1. ## Continuity

For function $f$ to be continuous at $a$, three conditions must be satisfied:

(1) $f$ is defined at $a$;
(2) $\lim_{x \to a} f(x)$ exists;
(3) $\lim_{x \to a} f(x)=f(a)$ exists;

Now say a function $g$ is defined as

$g(x) = \left \{\begin{array}{cc}0,&\mbox{if} x\not \in \mathbb{Z}\\1,&\mbox{if} x\in \mathbb{Z} \end{array}\right$.

Can we say $g$ is continuous $a$ where $a=2$ and $a \in \mathbb{Z}$?

Does $g$ satisfy the following?

(1) $f$ is defined at $a$ where $f(2)=1$;
(2) $\lim_{x \to a} f(x)$ exists;
(3) $\lim_{x \to a} f(x)=f(a)=0$ exists

?

2. Originally Posted by novice
Now say a function $g$ is defined as

$g(x) = \left \{\begin{array}{cc}0,&\mbox{if} x\not \in \mathbb{Z}\\1,&\mbox{if} x\in \mathbb{Z} \end{array}\right$.

Can we say $g$ is continuous at $a$ where $a=2$ and $a \in \mathbb{Z}$?

Does $g$ satisfies the following?
(1) $g(a)$ is defined.
Yes, $g(2)=1$.

(2) $\lim_{x \to a} g(x)$ exists;
Yes, $\lim_{x \to 2} g(x) = 0$.

(3) $\lim_{x \to a} g(x)=g(a)$
No.

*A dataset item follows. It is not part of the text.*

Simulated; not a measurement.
{"film": "amorphous ZrO₂", "guest": "Zn", "charge": "+2", "method": "Plane-wave PAW DFT in our DFT code, at Γ, in fixed periodic cells with one added atom of the guest. Many starts were proposed by a learned potential, and r²SCAN found every structure here, with a cutoff of 330 eV, coarse grids and a held total spin. Energies are single points at those structures, with a free spin and the program's search for lower electronic states, in r²SCAN, r²SCAN+rVV10 and PBEsol at 570 eV, and in HSE06 and DD-PBE0 at 510 eV. (The cutoffs are smooth, and the program's warnings quote their upper ends, 10% higher.) Another method may prefer another site, spin or path than r²SCAN's. DD-PBE0 is PBE0 with 1/ε∞ of exact exchange, here 0.22. A full shell with a wide gap was tested for a magnetic state only in r²SCAN. There is no spin–orbit coupling, and no thermal or zero-point term. A cell's highest filled and lowest empty Kohn–Sham levels are given where they lie at the guest, shifted for its images, which can put them outside the gap.", "cells": "The film is modelled by 6 periodic cells, with no surface, which were chosen from 12 for a low energy, a wide gap and few dangling bonds. First the learned potential PET-MAD-S 1.6 quenched them from the melt at about 70 K/ps, with springs to keep hot anions from pairing. r²SCAN, in an earlier build of our DFT code, then aged each by keeping whichever of over 100 local disturbances lowered it, and r²SCAN+rVV10 relaxed it to zero stress. This record uses 3 of them.", "check_against_measurements": "This film and charge haven't been checked. In the method's main check, which it missed, singly charged ions' barriers in SiO₂ and As₂Se₃ were about a quarter too low. Six looser comparisons were from 56% too low to 31% too high, and four disputed or doubtful measurements were missed by factors of 2 to 9.", "known_errors": "Cells' barriers scatter by a median 21% of their mean. A missed chain leaves a barrier too high, and a missed site too low. Searched twice as hard from another seed, 11 barriers under 2.8 eV moved by a mean of 7% (37% at worst). Higher ones are usually too high: 11 moved by a mean of 12% (39% at worst), mostly downwards. The RPA, at r²SCAN's structures, differed from 113 full shells' barriers by a mean of 4%, and VASP's r²SCAN from 14 barriers by 1%. In cells four times as large, 9 barriers at charge +1 moved by a mean of 1.4%, and 3 other saddles weren't found again. Real films have rarer and deeper traps, and other defects, than a few small cells do.", "film_alone": {"atoms_in_a_cell": {"O": 72, "Zr": 36}, "density_g_per_cm3": 5.51, "r²SCAN_permittivity_at_Γ_as_a_median_of_three_cells": {"static": 21.48, "optical": 4.61}, "gap_at_Γ_eV": {"r²SCAN": 4.1, "r²SCAN+rVV10": 4.09, "PBEsol": 3.59, "HSE06": 5.17, "DD-PBE0": 5.66}}, "definitions": "A cell's barrier is the highest top on the lowest chain of hops found that takes the guest from its lowest site to a site at least 10 Å away, and counts from the lowest site. The search, in r²SCAN, pulled the guest from the low sites in many directions, ran elastic bands between some of them, converged the saddles that mattered, and relaxed to both sides of each. The other methods were run only at the first site and r²SCAN's one or two highest tops, so they can miss their own highest. It's that atom's own barrier, with no field and no other defect. The charge is the whole cell's, and the barrier has no correction for its images. The film's strain energy is that of its atoms as they stand, with the guest taken away, over the untouched film. Its lasting change compares the last site with the first, each emptied and relaxed. Two of the film's atoms count as bonded up to 0.33 Å over their covalent radii's sum, unless both are Si, Ge, B or P and they share two or more N, O or C neighbours. A bond is listed as broken or made only if their distance also changes by over 0.5 Å, and a metal's contacts with metals, Si or Ge aren't listed.", "this_charge's_mean_energy_over_the_stablest_at_mid-gap_eV": {"r²SCAN": 0.0, "HSE06": 0.0}, "mean_barrier_eV": {"r²SCAN": 2.94, "r²SCAN+rVV10": 2.94, "PBEsol": 2.63, "HSE06": 2.97, "DD-PBE0": 2.96}, "methods_spread_percent_of_r²SCAN's": 12, "methods_agree_on_the_cells'_order": false, "rates": {"about": "log₁₀ of the rate a second of such a move, from each method's mean barrier, with an assumed prefactor of 10¹³ a second, no field, and the film and the charge unchanged. An error of 0.2 eV is 1.5 powers of ten at 400 °C.", "100 °C": {"r²SCAN": -26.7, "r²SCAN+rVV10": -26.7, "PBEsol": -22.5, "HSE06": -27.1, "DD-PBE0": -27.0, "r²SCAN's_slowest_and_fastest_cells": [-27.9, -24.7]}, "400 °C": {"r²SCAN": -9.0, "r²SCAN+rVV10": -9.0, "PBEsol": -6.7, "HSE06": -9.2, "DD-PBE0": -9.2, "r²SCAN's_slowest_and_fastest_cells": [-9.7, -7.9]}}, "by_cell": {"cell 1": {"search": "5 paths that a learned potential proposed, 240 pulls and 22 bands met 69 sites and 25 converged saddles, in 8,937 force calls, of which the last 4,794 gained little or nothing.", "barrier_eV": {"r²SCAN": 3.0, "r²SCAN+rVV10": 3.01, "PBEsol": 2.72, "HSE06": 2.95, "DD-PBE0": 2.96}, "r²SCAN": {"lowest_site": {"film's_bonds_changed": {"broken": {"Zr–O": 1}}, "neighbours_Å": "O 1.90, O 1.98, O 2.00, O 2.16, O 2.38", "guest's_Bader_charge_e": 1.33, "cell's_moment_μB": 0, "film's_strain_energy_eV": 1.94, "atoms_within_3.6_Å_of_the_guest_xyz": "O -0.39 1.80 -0.49; O -1.34 -1.46 0.07; O 1.40 -1.09 0.92; O -0.12 -0.18 -2.15; O -1.38 0.73 1.79; O 2.28 1.28 1.42; Zr 0.19 -3.05 0.39; Zr 3.13 -0.16 0.10; O 2.49 1.57 -1.18; Zr -2.16 0.55 -2.27; O 0.87 -2.68 -1.57; Zr -2.25 -1.16 2.02; Zr -1.75 2.66 0.81; O -3.01 1.36 -0.49; O 2.84 -0.88 -1.77; Zr 1.03 3.20 -1.05; Zr 1.83 0.60 -2.97"}, "highest_top": {"distance_from_the_lowest_site_Å": 6.5, "film's_bonds_changed_since_then": {"broken": {"Zr–O": 5}, "made": {"Zr–O": 7}}, "neighbours_Å": "O 1.85, O 1.92, O 1.98, O 2.03, O 2.10", "guest's_Bader_charge_e": 1.34, "cell's_moment_μB": 0, "highest_filled_level": {"over_the_film's_valence_edge_eV": -0.03, "share_on_the_guest": 0.11}, "film's_strain_energy_eV": 4.62, "atoms_within_3.6_Å_of_the_guest_xyz": "O -1.83 0.23 0.16; O 0.24 -1.86 0.42; O 1.76 -0.08 -0.92; O 0.66 1.32 1.39; O -0.24 1.73 -1.18; Zr -1.59 2.14 0.88; Zr 2.67 0.92 0.68; Zr 0.96 0.17 -2.76; Zr 1.75 -2.56 -0.68; Zr -2.96 -1.00 1.20; O 1.00 -1.91 -2.60; O -1.76 -1.63 -2.56"}, "hops": [{"top_eV": 2.62, "neighbours_at_the_top_Å": "O 1.92, O 1.94, O 2.02, O 2.13", "next_site_eV": 2.14, "neighbours_there_Å": "O 1.88, O 1.90, O 1.90, O 1.93", "guest_moves_Å": 4.7, "film's_largest_move_Å": 1.1, "lesser_sites_passed": 2}, {"top_eV": 2.7, "neighbours_at_the_top_Å": "O 1.88, O 1.91, O 1.92, O 2.08, O 2.47", "next_site_eV": 2.18, "neighbours_there_Å": "O 1.87, O 2.10, O 2.12, O 2.12, O 2.24, O 2.44", "guest_moves_Å": 1.6, "film's_largest_move_Å": 1.4}, {"top_eV": 3.0, "neighbours_at_the_top_Å": "O 1.85, O 1.92, O 1.98, O 2.03, O 2.10", "next_site_eV": 1.21, "neighbours_there_Å": "O 1.89, O 1.92, O 2.08, O 2.11, O 2.12", "guest_moves_Å": 3.0, "film's_largest_move_Å": 2.3}, {"top_eV": 2.33, "neighbours_at_the_top_Å": "O 1.94, O 2.06, O 2.17, O 2.38, O 2.42, Zr 2.88", "next_site_eV": 1.64, "neighbours_there_Å": "O 1.92, O 2.02, O 2.03, O 2.10, O 2.13", "guest_moves_Å": 4.5, "film's_largest_move_Å": 0.7, "lesser_sites_passed": 1}], "film's_bonds_changed_at_the_end": {"broken": {"Zr–O": 1}, "made": {"Zr–O": 2}}, "lasting_change_in_the_film_eV": 0.0}}, "cell 2": {"search": "158 pulls and 9 bands met 47 sites and 15 converged saddles, in 5,297 force calls, of which the last 3,713 gained little or nothing.", "barrier_eV": {"r²SCAN": 2.79, "r²SCAN+rVV10": 2.79, "PBEsol": 2.49, "HSE06": 2.81, "DD-PBE0": 2.8}, "r²SCAN": {"lowest_site": {"film's_bonds_changed": "none", "neighbours_Å": "O 2.00, O 2.02, O 2.03, O 2.14", "guest's_Bader_charge_e": 1.35, "cell's_moment_μB": 0, "film's_strain_energy_eV": 2.09, "atoms_within_3.6_Å_of_the_guest_xyz": "O -1.40 -1.11 -0.89; O -0.89 1.73 0.53; O 0.45 -0.61 1.88; O 2.10 -0.35 -0.24; O 1.14 2.02 -1.44; O 0.69 -0.53 -2.61; Zr 2.48 -0.30 1.83; Zr -1.40 -0.73 -2.90; O 2.49 1.87 1.25; Zr -0.19 3.35 -0.66; Zr -2.47 1.54 1.82; Zr -0.09 -2.53 2.39; Zr 2.41 -1.57 -1.96; O 0.94 -2.99 -1.55; O -3.36 -0.17 0.99"}, "highest_top": {"distance_from_the_lowest_site_Å": 10.7, "film's_bonds_changed_since_then": {"broken": {"Zr–O": 1}, "made": {"Zr–O": 1}}, "neighbours_Å": "O 1.84, O 2.02, O 2.19, O 2.19, O 2.32, Zr 2.66", "guest's_Bader_charge_e": 1.26, "cell's_moment_μB": 0, "film's_strain_energy_eV": 2.64, "atoms_within_3.6_Å_of_the_guest_xyz": "O -0.87 1.09 1.21; O 1.63 -1.15 -0.33; O -0.14 -1.81 1.22; O 0.63 1.71 -1.22; O -0.32 -1.06 -2.04; Zr 1.66 0.06 -2.08; Zr 0.04 -2.80 -0.77; Zr -1.58 -0.80 2.30; O -2.95 -0.69 0.85; Zr -0.81 3.14 -0.64; O 3.21 1.11 -0.57; O -2.03 -2.80 -0.90; Zr 1.94 -2.39 1.85"}, "hops": [{"top_eV": 2.6, "neighbours_at_the_top_Å": "O 1.86, O 1.88, O 1.98, O 2.26", "next_site_eV": 2.1, "neighbours_there_Å": "O 1.88, O 1.90, O 2.00, O 2.04", "guest_moves_Å": 6.5, "film's_largest_move_Å": 0.5, "lesser_sites_passed": 2}, {"top_eV": 2.74, "neighbours_at_the_top_Å": "O 1.85, O 1.87, O 1.97", "next_site_eV": 2.09, "neighbours_there_Å": "O 1.90, O 1.98, O 2.05, O 2.11, O 2.28", "guest_moves_Å": 3.5, "film's_largest_move_Å": 0.9, "lesser_sites_passed": 2}, {"top_eV": 2.79, "neighbours_at_the_top_Å": "O 1.84, O 2.02, O 2.19, O 2.19, O 2.32, Zr 2.66", "next_site_eV": 1.51, "neighbours_there_Å": "O 1.88, O 2.00, O 2.02, O 2.03", "guest_moves_Å": 4.5, "film's_largest_move_Å": 0.8, "lesser_sites_passed": 1}], "film's_bonds_changed_at_the_end": "none", "lasting_change_in_the_film_eV": 0.0}}, "cell 3": {"search": "5 paths that a learned potential proposed, 234 pulls and 16 bands met 68 sites and 23 converged saddles, in 7,880 force calls, of which the last 4,633 gained little or nothing.", "barrier_eV": {"r²SCAN": 3.03, "r²SCAN+rVV10": 3.03, "PBEsol": 2.67, "HSE06": 3.15, "DD-PBE0": 3.12}, "r²SCAN": {"lowest_site": {"film's_bonds_changed": {"broken": {"Zr–O": 1}}, "neighbours_Å": "O 1.92, O 1.92, O 1.98, O 2.17", "guest's_Bader_charge_e": 1.32, "cell's_moment_μB": 0, "film's_strain_energy_eV": 2.31, "atoms_within_3.6_Å_of_the_guest_xyz": "O -1.18 0.00 1.51; O 1.69 -0.80 0.44; O -0.24 -0.57 -1.88; O -1.00 1.83 -0.59; O 1.68 1.54 -1.01; Zr 0.06 1.42 -2.44; Zr -2.45 1.63 0.77; Zr -2.36 -1.67 1.20; O -0.63 -2.86 1.15; O -0.12 2.56 1.86; Zr 2.05 -0.43 2.43; O -2.26 -2.35 -0.78; O -3.39 -0.12 0.21; O 1.03 -3.23 -0.99; Zr 0.98 -2.05 -2.75; Zr 3.19 0.32 -1.58"}, "highest_top": {"distance_from_the_lowest_site_Å": 5.0, "film's_bonds_changed_since_then": {"made": {"Zr–O": 2}}, "neighbours_Å": "O 1.75, O 1.77, O 2.18, O 2.38, O 2.47", "guest's_Bader_charge_e": 1.18, "cell's_moment_μB": 0, "film's_strain_energy_eV": 3.57, "atoms_within_3.6_Å_of_the_guest_xyz": "O -0.64 0.25 -1.61; O 0.59 -0.19 1.66; O 1.64 1.23 -0.74; O -1.54 -1.79 0.22; O 1.65 -1.82 -0.22; Zr -2.48 -0.32 -1.02; O -0.07 2.54 0.93; Zr 2.61 -0.03 0.72; Zr -1.04 1.32 2.16; O -2.36 1.43 0.32; Zr 1.31 0.16 -2.47; Zr 0.76 -2.57 1.41; O -2.13 -0.40 2.47; O 2.57 1.82 1.54; O 1.19 -1.83 -2.77"}, "hops": [{"top_eV": 2.36, "neighbours_at_the_top_Å": "O 1.88, O 1.92, O 2.05, O 2.10, O 2.41", "next_site_eV": 1.44, "neighbours_there_Å": "O 1.96, O 1.99, O 2.01, O 2.02, O 2.45, O 2.46", "guest_moves_Å": 3.9, "film's_largest_move_Å": 0.9, "lesser_sites_passed": 1}, {"top_eV": 3.03, "neighbours_at_the_top_Å": "O 1.75, O 1.77, O 2.18, O 2.38, O 2.47", "next_site_eV": 1.47, "neighbours_there_Å": "O 1.84, O 1.95, O 1.96, O 1.97, O 2.30", "guest_moves_Å": 3.4, "film's_largest_move_Å": 0.9}, {"top_eV": 2.61, "neighbours_at_the_top_Å": "O 1.78, O 1.85, O 1.98, O 2.05, O 2.40, Zr 2.52", "next_site_eV": 0.33, "neighbours_there_Å": "O 1.97, O 1.98, O 2.07, O 2.10", "guest_moves_Å": 4.8, "film's_largest_move_Å": 0.5}, {"top_eV": 2.17, "neighbours_at_the_top_Å": "O 1.82, O 1.87, O 1.97, O 2.29", "next_site_eV": 1.41, "neighbours_there_Å": "O 2.02, O 2.06, O 2.12, O 2.14, O 2.18", "guest_moves_Å": 4.4, "film's_largest_move_Å": 0.8, "lesser_sites_passed": 2}], "film's_bonds_changed_at_the_end": {"made": {"Zr–O": 1}}, "lasting_change_in_the_film_eV": 0.0}}}, "run_times": ["further relaxations at one charge, in r²SCAN at the searches' cutoff, in our DFT code, 3 runs (109 atoms): 1,133 to 2,461 s each on 8 vCPUs (AMD EPYC, AMD EPYC 9755, Intel Xeon).", "a stretch of the search for hops, in r²SCAN at the searches' cutoff, in our DFT code, 8 runs (109 atoms): 17 to 7,940 s each on 16 vCPUs (AMD EPYC, Intel Xeon).", "searches for saddles and their ends with a learned potential, and not DFT, 4 runs (109 atoms): 237 to 512 s each on one shared H100.", "saddles from proposed paths, in r²SCAN at the searches' cutoff, in our DFT code, 2 runs (109 atoms): 853 to 1,275 s each on 8 vCPUs (AMD EPYC).", "single points in r²SCAN, with the search for lower states, in our DFT code, 8 runs (108 to 109 atoms): 138 to 771 s each on 8 vCPUs (AMD EPYC, Intel Xeon).", "single points in r²SCAN, then r²SCAN+rVV10, then PBEsol, with the search for lower states, in our DFT code, 7 runs (109 atoms): 98 to 261 s each on 8 vCPUs (AMD EPYC, Intel Xeon).", "single points in HSE06, then DD-PBE0, with the search for lower states, in our DFT code, 7 runs (109 atoms): 15 to 24 s each on one H100.", "relaxations of the film with the guest taken out, in r²SCAN at the searches' cutoff, in our DFT code, 3 runs (108 atoms): 753 to 1,325 s each on 4 vCPUs (Intel Xeon)."]}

it has 3 N at 1.88 to 1.93 Å, where In had 4 N at 2.16 Å (of which 1 N is now 2.85 Å away), and lies 0.8 Å off the site, and one N atom has moved 2.4 Å off its site, and two N have formed a bond of 1.15 Å.", "In DD-RSH-CAM some of the charge is in a band at a charge of −4, so that state is left out.", "The defect's own relaxation in DD-RSH-CAM gained 0.81 eV at +2, 0.14 eV at +1, 0.48 eV at 0, 0.06 eV at −1 and 0.15 eV at −2.", "Where Cu has a partly filled d or f shell, its levels are less sure, since its starting structures and spins come from semilocal functionals, and a hybrid too can misplace such a shell.", "A charge of +1 came out stable in r²SCAN, and here its energy is only an estimate, so the level that skips it may be false."]}, "run_times": ["HSE06 single point, with a search for lower states, in our DFT code (72 atoms): 283 s on 8 vCPUs (AMD EPYC).", "HSE06 relaxation, with a search for lower states, in our DFT code, 10 runs (72 atoms): 118 to 4,895 s each on 8 vCPUs (AMD EPYC, Intel Xeon).", "HSE06 band edges of the host in our DFT code (4 atoms): 7 s on 16 vCPUs (AMD EPYC).", "DD-RSH-CAM single point, with a search for lower states, in our DFT code (72 atoms): 389 s on 8 vCPUs (AMD EPYC).", "DD-RSH-CAM relaxation, with a search for lower states, in our DFT code, 10 runs (72 atoms): 257 to 15,874 s each on 8 vCPUs (AMD EPYC, Intel Xeon).", "DD-RSH-CAM band edges of the host in our DFT code (4 atoms): 10 s on 16 vCPUs (AMD EPYC).", "HSE06 single point of a reference in our DFT code, 2 runs (1 atoms): 15 to 24 s each on 8 vCPUs (AMD EPYC).", "r²SCAN single point, with a search for lower states, in our DFT code, 4 runs (72 atoms): 39 to 189 s each on 8 vCPUs (AMD EPYC, Intel Xeon).", "r²SCAN single point of a reference in our DFT code, 2 runs (1 atoms): 4 to 5 s each on 8 vCPUs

We have in (1) that $g(2)=1$ and in (2) $\lim_{x \to 2} g(x) = 0$. They're not equal, so condition (3) isn't satisfied. So g is not continuous at x = 2.

3. Now, change point $a$ to $a \not \in \mathbb{Z}$.

Then $g(x)$ is contiunous at $x= a, \forall a \not \in \mathbb{Z}$.

Yah?

4. Yes indeed.